On a literal level, the image can be linked to Gaga’s hometown and Beyoncé’s adopted city. But in a more figurative sense, the use of the word ‘telephone’ in itself is interesting and only begins to make sense when considered alongside this reference. Telephone is quickly becoming an obsolete term, being replaced with its shortened version of ‘phone’. Indeed it takes Beyoncé to finally use the abridged title (“the way you blowin’ up my phone”, “I shoulda left my phone at home”) for the first time in the song, from which Gaga quickly follows suit, “I am sick and tired of my phone ringing.” But Grand Central Station is an image bound up in the mythology of telephones more than most places, due to the sheer number of public payphones within the building. It could be argued that until recently, this is one of the last places where it was possible to see telephones en mass, which find visual representation in the payphone Gaga uses in the Telephone video’s prison scene as the track itself begins. Similarly, a public transport hub such as this is imaginably a place embodying our increasingly wireless culture in the west, with almost every person possessing a mobile telephone, many of them in operation, ringing, dialing and texting. More abstractly, it could also be viewed as an image linked to the transitory nature of modern life. Grand Central Terminal is a building intended for traveling through and passing by, nearly every person inside is an interloper, barely stopping inbetween stages of a longer journey. A parallel can then be made to both Beyoncé’s public profile and the increasing hysteria – bordering on ‘Gagamania’ – that was beginning to surround Gaga at the time of The Fame Monster’s issue. Grand Central Station characterized as above seems from the outside in to fit the life, relationships and industry that surrounds these two performers. Lady Gaga until recently was probably viewed as a figure of equal transience, making disposable popular music and liable to disappear at any moment. It is only with the release of The Fame Monster that she has become a truly influential force in 21st Century pop. 
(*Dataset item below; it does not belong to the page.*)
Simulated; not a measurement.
{"formula": "Mg0.625Cr0.375O", "space_group": "Fm-3m", "property": "random alloy", "of": {"alloy": "Mg1-xCrxO", "x": 0.375}, "method": {"name": "r²SCAN on a special quasirandom cell of 64 atoms, at 0 K and without the entropy of mixing", "program": "The DFT code, and icet 4.0 for the arrangement", "known_error": "We have no test on such alloys, and in our tests on eight alloys of two metals, the mixing energy missed the measured or fitted one by 17 meV per atom on average, and by 48 in Cu–Au."}, "notes": ["The cell's spins were started in the antiferromagnetic order that was found for CrO. No other start was tried, so a lower state may exist, and a real alloy's spins may be disordered. The mixing energy is taken from each end member's own lowest state, which for MgO has no moments.", "In our tests on metals, r²SCAN made strong magnets' moments 14% too large on average, and gave moments to many that have no magnetic order, which can also shift a mixing energy.", "Without a U, r²SCAN's gap in a compound with moments on an open d shell can be several times too narrow, or missing.", "The distances are means over each shared site's 6 nearest atoms in the structure that is given, and leave out any bond that the cell has formed since.", "The formation energy is relative to hcp Mg, antiferromagnetic bcc Cr and O₂ molecules."], "caution": "Some of these results are doubtful; see the notes after them.", "structure": {"cell": {"a": 4.309}, "sites": [[{"Mg": 0.625, "Cr": 0.375}, "4a", 0, 0, 0], ["O", "4b", 0.5, 0.5, 0.5]], "relaxed_in": "r²SCAN", "starting_structure": "one between the relaxed MgO and CrO, both begun in the structure of MgO, which is a measured one from the Crystallography Open Database"}, "values": {"mixing_energy_meV_per_atom": 12.1, "interaction_parameter_eV_per_shared_site": 0.103, "formation_energy_eV_per_atom": -2.466, "net_spin_moment_μB_per_atom": null, "mean_sizes_of_spin_moments_in_atomic_spheres_μB": {"Cr": 3.02}, "density_g_per_cm3": 4.25, "volume_Å3_per_atom": 9.91, "volume_above_vegards_law_percent": 3.9, "mean_lengths_of_the_given_structures_bonds_Å": {"Mg–O": 2.13, "Cr–O": 2.21}}, "ground_state": {"method": "r²SCAN", "program": "dft", "energy_above_hull_meV_per_atom": 174}, "notes_on_the_results": {"notes": ["The cell didn't keep the structure that is given, since it was strained by 7%, so its values are those of a distorted form.", "The cell has no gap in r²SCAN, so HSE06 wasn't run.", "By a learned potential, CrO would distort in this structure and gain 130 meV per atom. Its energy and volume leave that out, while the alloy's cell was free to distort, so the mixing energy may be too low, and the departure from Vegard's law may be the distortion's.", "Among measured and predicted phases the hull is of MgO (Fm-3m), MgCr2O4 (Fd-3m) and Cr, and lies 162 meV per atom below the end members in this structure, from which the mixing energy is taken.", "The mixing energy takes the end members on the cell's own k-points, and would be 12.3 meV per atom with them on their usual meshes. In our tests on small cells of metals, the k-points left errors of up to 4 meV per atom in the mixing energy.", "The cell's net moment of 0.12 μB per atom doesn't count as a value, since it depends on how this one arrangement shares the atoms between the two directions of spin.", "The structure is the supercell's average, in MgO's symmetry, and the atoms lie up to 0.46 Å from its sites. A learned potential took the relaxation's first steps, and DFT finished it."]}, "run_times": {"this_property": ["r²SCAN single point, 2 runs (2 atoms): 5 s (8×8×8 k-mesh, spin-polarised) and 6 s (2,000 k-points) on 4 vCPUs (Intel Xeon).", "r²SCAN relaxation (2 atoms, 8×8×8 k-mesh, 4 steps): 5 s on 4 vCPUs (Intel Xeon).", "r²SCAN single point with band energies, 2 runs (2 atoms, 8×8×8 k-mesh): 3 s (bands at 2 k-points) and 6 s (bands at 108 k-points) on 4 vCPUs (Intel Xeon).", "The learned potential PET-OMat, first guess at the structure, which DFT may not use (2 atoms): 8 s on 4 vCPUs (AMD EPYC).", "r²SCAN single point, 11 runs: from 4 s (2 atoms, 432 k-points, spin-polarised) to 41 s (2 atoms, 5,376 k-points) on 4 vCPUs (Intel Xeon), summing to 1.7 min.", "r²SCAN single point, 2 runs (spin-polarised): 40 s (4 atoms, 2,688 k-points) and 11 min (64 atoms, 168 k-points) on 16 vCPUs (Intel Xeon).", "r²SCAN relaxation, 4 runs (spin-polarised): from 8 s (2 atoms, 12×12×12 k-mesh, 7 steps) to 15 s (2 atoms, 22×22×22 k-mesh, 5 steps) on 4 vCPUs (Intel Xeon), summing to 49 s.", "r²SCAN relaxation, 2 runs (spin-polarised, 5 steps): 10 s (4 atoms, 4,950 k-points) and 4.2 min (64 atoms, 72 k-points) on 16 vCPUs.", "r²SCAN single point with band energies (4 atoms, 4,950 k-points, bands at 442 k-points, spin-polarised): 4 s on 16 vCPUs (AMD EPYC).", "The learned potential PET-OMat, relaxations of the shaken end members, with the choice of their supercell (64 atoms): 79 s on 4 vCPUs (AMD EPYC).", "icet and the learned potential PET-OMat, search for a special quasirandom structure, and its relaxation to start DFT from (64 atoms): 40 s on 4 vCPUs (AMD EPYC).", "r²SCAN relaxation, unconverged (64 atoms, 72 k-points, spin-polarised, 7 steps): 13 min on 16 vCPUs (Intel Xeon).", "Together these used 8.0 vCPU-hours.", "Its runs, timed or not, include those on its pure end members."]}}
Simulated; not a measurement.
{"formula": "CoTiO3", "space_group": "R-3", "property": "the electronic and static permittivities, Born charges and optical vibrations at Γ", "method": {"name": "the dielectric response, starting from the crystal as relaxed in revPBE+D3", "program": "our DFT code", "run_in": "revPBE+D3", "as_run": ["Our DFT code calculated the response to a field and the vibrations at Γ by perturbation theory in revPBE+D3, for the relaxed crystal, in its magnetic order."], "by_quantity": ["birefringence: revPBE+D3, of the electrons alone, at long wavelengths; in size", "refractive index: revPBE+D3, of the electrons alone, at long wavelengths"], "in_general": "Perturbation theory gives the electronic permittivity and, except in most magnets, the Born charges. Where it can't take the ground state's functional, another stands in. Harmonic vibrations give the ions' part. Against measurements, r²SCAN's electronic permittivity was typically 5% off (HSE06's 2%), at worst 31% high or 66% low, and the top frequency 3%. Across 120 crystals, r²SCAN's static permittivity was typically 4% off below 20, and 21% above. Our DFT code gives the electrons' response and force constants. A repeat uses VASP. Our own scripts take slopes where runs give only forces or Berry phases, impose symmetry and sum rules, find the modes, and apply Gonze and Lee's formulas.", "caveats": ["In our tests r²SCAN's ε∞ was 7% above measurement in GaAs, but 29% in Cu₂O, whose band edge has d states."]}, "notes": ["Our DFT code calculated the response to a field and the vibrations at Γ by perturbation theory in revPBE+D3, for the relaxed crystal, in its magnetic order."], "caution": "Some of these results are doubtful; see the notes after them.", "values": {"electronic_permittivity": 12.06, "static_permittivity": 30.0, "refractive_index": 3.473, "birefringence": 0.843, "lowest_optical_vibration_at_Γ_in_cm⁻¹": 145, "highest_vibration_at_Γ_without_the_longitudinal_shift_in_cm⁻¹": 648, "highest_vibration_at_Γ_with_the_longitudinal_shift_in_cm⁻¹": 678}, "structure": {"cell": {"a": 5.071, "c": 13.928}, "sites": [["Co", "6c", 0, 0, 0.1432], ["Ti", "6c", 0, 0, 0.355], ["O", "18f", 0.0173, 0.3669, 0.9206]], "relaxed_in": "revPBE+D3", "starting_structure": "a measured one from the Crystallography Open Database"}, "notes_on_the_results": {"notes": ["Electronic permittivity ε∞, with the ions held: 13.92 in the plane of a and b and 8.34 along c, with a mean of 12.06. Well below the gap and above the vibrations, the mean gives a refractive index of 3.473, and the birefringence is 0.843, with the lower index for a field along c. In revPBE+D3, whose gaps are usually too narrow, the least direct gap is only 0.42 eV, so the index and the figures that follow from it may be too large. In our tests r²SCAN's ε∞ was 7% above measurement in GaAs, but 29% in Cu₂O, whose band edge has d states.", "Born charges in e, as means over directions: Co +2.30 (principal values +2.11, +2.11 and +2.68), Ti +5.33 (principal values +4.08, +5.96 and +5.96), O −2.54 (principal values −3.54, −2.65 and −1.45).", "Static permittivity, with the ions free and the cell held: 33.2 in the plane of a and b and 23.4 along c, with a mean of 30.0. Of the 17.9 that the ions add to the mean, 6.30 comes from the vibration at 284 cm⁻¹ (kinetic energy 70% O, 19% Co and 11% Ti), 3.54 from that at 211 cm⁻¹ (49% Co and 49% O) and 2.44 from that at 391 cm⁻¹ (93% O). The polar vibrations' mean frequency, weighted by what each adds and taken over inverse squares, is 276 cm⁻¹.", "Optical vibrations at Γ, without the longitudinal shift, run from 145 to 648 cm⁻¹, and number 27. The lowest one's kinetic energy is 92% Co, and the highest one's 99% O. With the field that a long polar wave brings, the highest frequency in any direction is 678 cm⁻¹, and that vibration's kinetic energy is 84% O and 16% Ti."], "on_the_method": {"caveats": ["In revPBE+D3, whose gaps are usually too narrow, the least direct gap is only 0.42 eV, so the index and the figures that follow from it may be too large.", "D3's coefficients change steeply with this crystal's size, which may have given it a false cell, energy, modulus or magnetic order."]}}, "run_times": {"this_calculation": ["Our DFT code, revPBE+D3 DFPT Γ-point phonons, permittivity and Born charges with their ground state (20 atoms, 242 k-points, 968-point k-mesh for the field's response in a reduced basis, spin-polarised): 25 min on 32 vCPUs (AMD EPYC)."]}}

The narrator of Telephone also treats her relationships as equally provisional, namechecking “baby”, “boy” and the slightly less frigid “my girls,” but uses no actual monikers. Grand Central Station is the only proper noun present in the track, whereas the outset of Just Dance is comparatively clogged with names; Just Dance also seems concerned with the concept of identity (“what’s the name of this club?” the narrator twice asks) whereas Telephone shares no such curiosity. Grand Central Station also seems to symbolize the notion of Derridian Différance in the context of Telephone and the concept of the telephone, although this probably warrants a separate, more expansive, debate. Grand Central Station – possibly the use of this term as opposed to the correct title Grand Central Terminal is as significant as the use of telephone and not phone – itself connotes many figures already discussed, such as transience, travel, communication and so on. Similarly, ‘telephone’ is entangled with many tropes itself; technology, modernity, again communication and so on. But the concept of the telephone cannot be realized without a dialogue, another person on another telephone with whom to speak. And yet the narrator of Telephone seems unconcerned about the conceptual opposition they are part of and to a certain extent causing in not granting the other telephone user a voice. Assuming the other user is male (which seems a reasonable inference given the use of the word “boy”), this is a further example of Telephone’s female voice successfully sublimating the male, in contradiction to Just Dance.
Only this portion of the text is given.